I'm not convinced there is one, or that the film needs to have one. GUMMO exists for its own sake. It's like an evocative but jumbled collage that mixes found material with created images, or one of those fat, ambitious double albums that offer a smorgasbord of songs in different modes. I've seen it described in print as a "quasi - documentary" and an "experimental feature," but while both phrases fit, they don't tell the whole story. In the press notes, director Gus van Sant [an admirer and patron of Korine's] admiringly invokes the names of Werner Herzog, John Cassavetes, Federico Fellini, Derek Jarman, documentarians Albert and David Maysles and hipster - grotesque photographer Diane Arbus. That's quite a laundry list of influences, and it's more or less accurate, but it doesn't tell the whole story, either.

My own sense is that GUMMO is part impressionist sociological collage, part American neorealist movie -- a ragged - edged, dreamy art object that is intended not to be analyzed and defined, but reacted to. You're supposed to give into it and feel it -- to let it seep into your subconscious. Though the film appears formless and directionless, it is clearly the product of phenomenal discipline. What happens onscreen is dumb, immature, shortsighted, crude, aimless, nonsensical; I don't blame people a bit for walking out in annoyance or disgust. Yet even if you hate Korine's vision, it's hard not to admit that it is, in fact, a vision.
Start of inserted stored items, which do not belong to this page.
Calculated properties

MgCdZn3Te5, (010) film, about 9 Å thick (on the ordered crystal's own axes), with Se for the outermost Te / HISS / CBM depth below vacuum 3.41 eV
NiPdK<sub>2</sub>H<sub>6</sub> (space group P-3m1), (11-20) slab, 8.4 Å slab / r2SCAN / slab thickness between the outermost nuclei 7.456 Å / shortest interatomic distance 1.558 Å
ZnSr<sub>2</sub>O<sub>3</sub> (space group Immm), neutral O-site vacancy (next to 2 Zn), 30-atom supercell, referenced to the pure elements / SevenNet-0 (machine-learned potential) / E<sub>f</sub> 3.54 eV
Zn<sub>4</sub>Sr<sub>2</sub>GeSi<sub>3</sub> (space group P-4m2), Al-on-Si substitution (4-fold site), 1 out of 12 / PBEsol (remark: doubtful) / density of states within about 0.4 eV of the Fermi energy 0.193 states/eV per atom
GaAlSb2 (space group Pmn21), (100) surface, 17.3 Å film / HSE06 / ionization energy 5.01 eV
Ni<sub>5</sub>Co (space group P2/m), (001) slab, 6.0 Å slab / r2SCAN / density of states within about 0.2 eV of the Fermi energy 0.995 states/eV per atom / DOS spin polarization near E<sub>F</sub> -69.76 % / largest atomic spin magnetic moment 1.921 Bohr magnetons
NiCo<sub>5</sub>Fe<sub>6</sub> (space group P-3m1), (10-10) slab, 10.3 Å slab / r2SCAN / theoretical E<sub>gap</sub> 0.00 eV
Ni<sub>7</sub>Pd<sub>3</sub> (space group C2/m), (100) slab, 6.4 Å slab / HSE06 (remark: doubtful) / work function Φ 4.15 eV
CdLiPSe<sub>4</sub> (space group I-4), (100) slab, 12.4 Å slab / PBEsol / theoretical E<sub>gap</sub> 1.83 eV
Cd<sub>4</sub>MgSeTe<sub>4</sub> (space group Cm), (010) slab, 6.8 Å slab / PBEsol / CBM depth below vacuum 3.76 eV
In<sub>5</sub>AgY (space group P4/mmm), Al-on-In substitution (12-fold site), 10% Al substitution / HSE06 / density of states within about 0.4 eV of the Fermi energy 0.343 states/eV per atom
ordered Cd<sub>0.125</sub>Zn<sub>0.875</sub>O (space group P3m1), neutral Zn-site vacancy (site 6 of 7), supercell size: 64 atoms / PBEsol (remark: doubtful: the moment doesn't fit the electron count, so bands are partly filled on this k-mesh) / net μ<sub>spin</sub> per cell 1.374 Bohr magnetons / largest atomic spin magnetic moment 0.288 Bohr magnetons
IrRh4 (space group R-3m), (10-11) surface, 4.6 Å film / PBEsol / density of states within about 0.2 eV of the Fermi energy 1.825 states/eV per atom
AgS<sub>2</sub> (space group Pa-3), (001) slab, 6.1 Å slab / r2SCAN / work function Φ 5.37 eV
Sn<sub>2</sub>ZnBa (space group Cmcm) / HSE12s / theoretical E<sub>gap</sub> 0.00 eV
Ag<sub>7</sub>Pt<sub>3</sub>, (110)-oriented film, slab thickness ca. 9 Å, Miller indices {111} in the underlying cubic lattice, Hg substitution at the outermost Ag positions / HSE06 / work function Φ 4.60 eV
GaCoSc<sub>2</sub>, (110)-oriented film, approximately 9 Å thick, with Ru on the outermost Ga sites / HSE06 / theoretical E<sub>gap</sub> 0.00 eV
yuanjiangite (SnAu), Y-on-Sn substitution, 6.25% Y substitution / PBEsol / density of states within about 0.4 eV of the Fermi energy 0.357 states/eV per atom
CaF2 (space group Fm-3m), (311) surface, 11.5 Å film / HSE06 / ionization energy 8.76 eV [experiment: CaF2 (Fm-3m): ionisation energy = 11.96 eV (printed as work function, counted from valence band top)]
Na2ReI6 (space group P-31m) / LDA (remark: not the ground state; doubtful) / hole conductivity effective mass (directional harmonic mean) 1.286 m₀
TiSiSb, (100)-oriented film, with a thickness of about 9 Å, orientation given in the ordered crystal's own axes / PBEsol / cell parameter a 3.598 Å / cell length b 8.106 Å / avg. NN distance r<sub>NN</sub> 2.638 Å / out-of-plane distance between the outermost atoms 7.423 Å
Ga<sub>3</sub>Nb<sub>4</sub>Ta (space group I4/mcm), (101) slab, 9.1 Å slab / HSE06 / work function Φ 4.15 eV
CuClI (space group C2/m) / rev-vdW-DF2 / heat of formation -0.54 eV atom⁻¹
wolframite-type FeMoO4 (space group P2/c), (001) surface, 4.9 Å film / PBEsol / E<sub>surf</sub> 0.76 J m-2
GaRbPH (space group P3m1) / PET-MAD-S 1.6 (machine-learned potential) (remark: without LO-TO splitting) / highest Γ-point phonon frequency 1633 cm-1
TiVGe (space group Pnma), (100) surface, 6.6 Å film / PBEsol / DOS spin polarization near E<sub>F</sub> 8.44 % / largest atomic spin magnetic moment 1.522 Bohr magnetons
GaCuPdY<sub>3</sub>Mg<sub>3</sub> (space group P3) / HSE12s / density of states within about 0.4 eV of the Fermi energy 0.622 states/eV per atom
GaYGe (space group P3m1), (11-20) slab, 6.2 Å slab / LDA (remark: doubtful: the cell's symmetry or starting geometry may have kept it from a lower structure) / work function Φ 4.34 eV
ZrHf<sub>2</sub>SiC<sub>4</sub> (space group P3m1), (11-20) slab, 3.5 Å slab / HSE12s / theoretical E<sub>gap</sub> 1.47 eV
ZrCo<sub>2</sub>Si<sub>2</sub> (space group I4/mmm), Sc-on-Co substitution, 1 out of 10 / TM (remark: doubtful: it includes the strain energy of another functional's geometry) / substitution energy E<sub>sub</sub> 2.24 eV
FeCo5Pt4 (space group Amm2) / BEEF-vdW / net spin moment 1.31 Bohr magnetons per atom
Sc<sub>3</sub>Ba<sub>4</sub>O<sub>10</sub> (space group I4/mmm), neutral Ba-site vacancy (9-fold site), supercell size: 34 atoms / r2SCAN / mean outward relaxation of the nearest neighbours around the defect 0.057 Å / maximum host-atom displacement 0.121 Å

First-principles data

Crystal & Space group & Case & Theory & Remark & Result & experiment \\
\hline
monoclinic dirubidium molybdate & - & - & hybrid DFT (HSE06) & - & computed VBM–CBM gap 6.0 eV & - \\
orthorhombic KUS₃ & Cmcm & - & DFT (r2SCAN) & - & computed Kane parameter Ep for the transition across the lowest direct bandgap 0.01 eV & - \\
trigonal Ge₂TeCl₃ & P3m1 & - & r2SCAN+rVV10, for the best-conducting or the mean polarisation & - & photon energy at which the interband ε2 reaches 1 for the best-conducting or the mean polarization 0.64 eV & - \\
TaNb4Cd5 & Amm2 & - & DFT (r2SCAN) & - & magnetization M 0.0 μB/atom & - \\
rhombohedral PtAu₄(01-12) & R-3m & - & DFT (r2SCAN) & - & work function 5.3 eV & - \\
trigonal BaNi₄ & P-3 & - & DFT (PBEsol) & - & bulk elastic modulus 47 GPa & - \\
orthorhombic WCoPt & Imm2 & - & DFT (PBEsol) & - & average volume per atom 13 A^3/atom & - \\
zinc-blende beryllium monosulfide & - & temperature: 300 & hybrid DFT (HSE06) & - & HSE06 lattice thermal conductivity κ_lat in the c direction at 300 K from the phonon Boltzmann equation 168.82 W/(m·K) & - \\
orthorhombic Pd₅Ag₃Au₄ & Pmm2 & - & the bands' velocities (r2SCAN, with PBEsol's spin-orbit correction) & - & plasma energy ħω_p (r2SCAN) 3.96 eV & - \\
cubic Cs₆ZnTl₆Ge₆(100) & Pa-3 & - & DFT (r2SCAN) & - & surface energy per unit area 0.1 J/m^2 & - \\
orthorhombic CaPd₃O₆ & Cmmm & temperature: 300 & DFT (r2SCAN) & - & maximum directional lattice thermal conductivity at 300 K from the Boltzmann transport equation with r2SCAN 44.23 W/(m·K); r2SCAN-BTE orientationally averaged lattice thermal conductivity at 300 K in the isotopically pure limit 42.34 W/(m·K); four-phonon (4ph) share of scattering among the phonons responsible for heat transport at 300 K from the Peierls–Boltzmann equation in r2SCAN 5.1 %; r2SCAN BTE mean free path Λ50 at 50% thermal conductivity accumulation at 300 K 155.5 nm; κ_lat along the a axis at 300 K from the phonon Boltzmann equation in r2SCAN 41.86 W/(m·K); κL along b at 300 K (r2SCAN, phonon BTE) 35.03 W/(m·K) & - \\
sulvanite Cu₃VS₄ & - & temperature: 300 & hybrid DFT (HSE06) & - & maximum directional lattice thermal conductivity κ_lat at T = 300 K (BTE with HSE06 force constants) 7.73 W/(m·K); average isotopically pure lattice thermal conductivity at 300 K (BTE, HSE06) 7.82 W/(m·K); Γ_4ph/Γ_total of heat-carrying modes (300 K, BTE, HSE06) 16.7 %; MFP below which phonons contribute 50% of κ_lat at 300 K (HSE06, BTE) 196.8 nm; lattice thermal conductivity along the a axis at 300 K from the Boltzmann transport equation with HSE06 7.73 W/(m·K); HSE06-BTE κl ∥ b at 300 K 7.73 W/(m·K) & - \\
DyCuAu & I4mm & - & DFT (PBEsol) & - & intrinsic (phonon-limited) resistivity along the easy transport direction at 300 K 13.58 uOhm cm; ratio of the resistivity along the least conductive direction to that along the most conductive 1.06; phonon-limited electrical resistivity at 77 K from the Ziman formula 2.94 uOhm cm; relative temperature coefficient of the electron-phonon resistivity, d(ln ρ)/dT, at 300 K 0.343 % per K; Drude scattering time τ at 300 K 14.2 fs; ħω_p (PBEsol) 4.99 eV & - \\
CaCu2Si & P63/mmc & - & DFT (r2SCAN) & - & average volume per atom 18 A^3/atom & - \\
ScHfCN & P4/mmm & - & DFT (r2SCAN) & - & magnetization M 0.0 μB/atom & - \\
BaY3Te4 & R-3m & - & r2SCAN, for the best-conducting or the mean polarisation & above a zero of ε1 at 1.91 eV that is too damped to count & lowest plasmon excitation energy (polarization-averaged or polarized along the best-conducting direction) 14.29 eV & - \\
TlBiS4 & Ibca & temperature: 900, bands: hse06, carriers: electrons, doping: 19 & strained cells' stresses (r2SCAN+rVV10) & - & longitudinal (P-wave) modulus fed into AMSET 63 GPa & - \\
W4Re2CN & P-6m2 & - & DFT (r2SCAN) & - & density 18.30 g cm⁻³; cohesive energy 7.48 eV atom⁻¹; D(EF) 0.519 per eV per atom & - \\
rhombohedral CaMnO₃ (calcium manganese oxide) & R-3 & - & r2SCAN+U & - & site magnetic moment (max.) 2.64 μ_B; μ0M 0.00 T; FM stabilisation energy against the most favourable competing order -22 meV per magnetic atom & CaMnO3 (perovskite, Pnma): ordered moment = 2.7 μB (for Mn, 97% of Mn as Mn4+) \\
monoclinic CuTa₃O₈ & C2/c & - & DFT (r2SCAN) & - & average volume per atom 14 A^3/atom & - \\
cubic Th₃P₄ (trithorium tetraphosphide) & I-43d & - & r2SCAN+rVV10 & - & formation energy from the elements -1.6 eV atom⁻¹ & formation enthalpy = -1195.1 kJ/mol, or -1.7695 eV/atom (298 K, relative to white phosphorus) \\
hexagonal Ti₂InB₂ & P-6m2 & - & DFT (r2SCAN) & - & density 5.97 g cm⁻³; energy relative to competing phases -24 meV per atom; cohesive energy 5.61 eV atom⁻¹; D(EF) 0.27 per eV per atom & - \\
tetragonal ordered Cd₀.₂Zn₀.₈O & I-4 & - & DFT (r2SCAN) & - & formation energy from the elements -1.5 eV atom⁻¹ & - \\
orthorhombic AcGaN₂ & P2₁2₁2₁ & - & DFT (r2SCAN) & - & average volume per atom 15 A^3/atom & - \\
trigonal GaSe (gallium monoselenide) & P-3m1 & - & r2SCAN with independent particles and HSE06's gap & - & spread in the absorption edge across light polarizations 1.25 eV; high-frequency dielectric constant ε∞ in the independent-particle approximation 7.42; theoretical maximum solar cell efficiency for a film 500 nm thick 21.4 %; optical absorption coefficient α at 589 nm 1.28 per μm & GaSe (phase not stated): electronic permittivity = 7.443 (high frequency) \\
orthorhombic ordered Ba₀.₅Sr₀.₅ZrSe₀.₅S₂.₅ & Pmc2₁ & - & r2SCANh & - & average volume per atom 25 A^3/atom & - \\
monoclinic Pt₂TiO₆ & C2/m & temperature: 300 & Boltzmann equation in r2SCAN+U & - & isotropically averaged lattice contribution to the thermal conductivity at 300 K (DFT+U, r2SCAN functional) 31.5 W/(m·K); lattice thermal conductivity along the least conductive direction at 300 K (BTE, r2SCAN+U) 12.57 W/(m·K); ratio of κph along the most conductive direction to that along the least conductive (300 K, Boltzmann equation, r²SCAN+U) 4.70; mean relative phonon linewidth at 300 K (BTE, r2SCAN+U) 1.58 %; wave-like tunneling fraction of the lattice thermal conductivity at 300 K from the Boltzmann transport equation with r2SCAN+U 1.01 % & - \\
AgMn4O8 & Cm & temperature: 300 & hybrid DFT (HSE06) & - & Γ_4ph/Γ_total of heat-carrying modes (300 K, BTE, HSE06) 13.0 %; MFP below which phonons contribute 50% of κ_lat at 300 K (HSE06, BTE) 19.9 nm & - \\
tetragonal Ta₅IrSi₂ & I4/mcm & - & DFT (r2SCAN) & - & shear modulus μ 112 GPa; elastic modulus 290 GPa & - \\
rhombohedral Tl₂Mo₄O₁₃ & R3 & - & r2SCAN+U & - & average volume per atom 17 A^3/atom & - \\
PbGeS2 & P21/c & - & hybrid DFT (HSE06) & - & computed VBM–CBM gap 1.9 eV & - \\
cubic Sc₃ZrN₄ & Pm-3m & element: Zr & r2SCAN, harmonic & - & lowest Γ-point optical phonon frequency (r2SCAN, negative if imaginary) 235 cm^-1; frequency of the top phonon branch at Γ at the r2SCAN level, ignoring LO-TO splitting 540 cm^-1; ω_min at cell-doubling q-points (r2SCAN, negative if imaginary) 168 cm^-1; most negative vibrational frequency with the r2SCAN meta-GGA (0 if all frequencies are real) 0 cm^-1; highest r2SCAN phonon frequency 650 cm^-1; average phonon frequency (r2SCAN) 377 cm^-1 & - \\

The individual components are hit - or - miss, and some parts are inscrutable, shallowly precocious or both, but there isn't a familiar or unoriginal moment. GUMMO is alive in a way that few films are.

The aliveness comes from Korine's ability to grant physical form to childish ideas and emotions while simultaneously providing ironic distance. Watching it is like being inside the mind of a child without losing access to your own adult perceptions. [Maybe I'm just coming down from a Terrence Malick high, but it seems to me the film owes a debt to BADLANDS and DAYS OF HEAVEN. From the teen hero's bone - dry voice over narration to the enchanted landscapes to the luminous closeups of unglamorous faces, GUMMO has a decidedly Malick - esque vibe; the presence of Linda Manz merely makes the connection explicit.] Korine's controlled, empathetic tone puts us inside each moment. We sense the filmmaker truly understands these kids and their world and has reimagined both without condescension.

This is a marked departure from Larry Clark's direction of KIDS, which was cold and morbid and made all Korine's characters seem either hapless or worthless. In GUMMO, we look at the nonactors onscreen -- especially the retarded children, the dwarf, a deaf couple arguing in sign language in a bowling alley and other physically afflicted individuals -- and wonder, "Do these people understand what it means to be in a movie, or is their presence amount to a callous stunt??" I think they do understand what they're doing. A clever director might be able to trick one or two people into exploiting themselves on camera, but doing the same with a large ensemble cast is impossible. In any case, Korine genuinely likes and appreciates them.

His affection shows in the way they're photographed: radiantly. The rhetorical question a lesser filmmaker would have posed would read, "Aren't these folks odd??" Instead, the movie asks, "What's so odd about these folks??"

Or, as one character puts it, "Life is beautiful ... Really it is."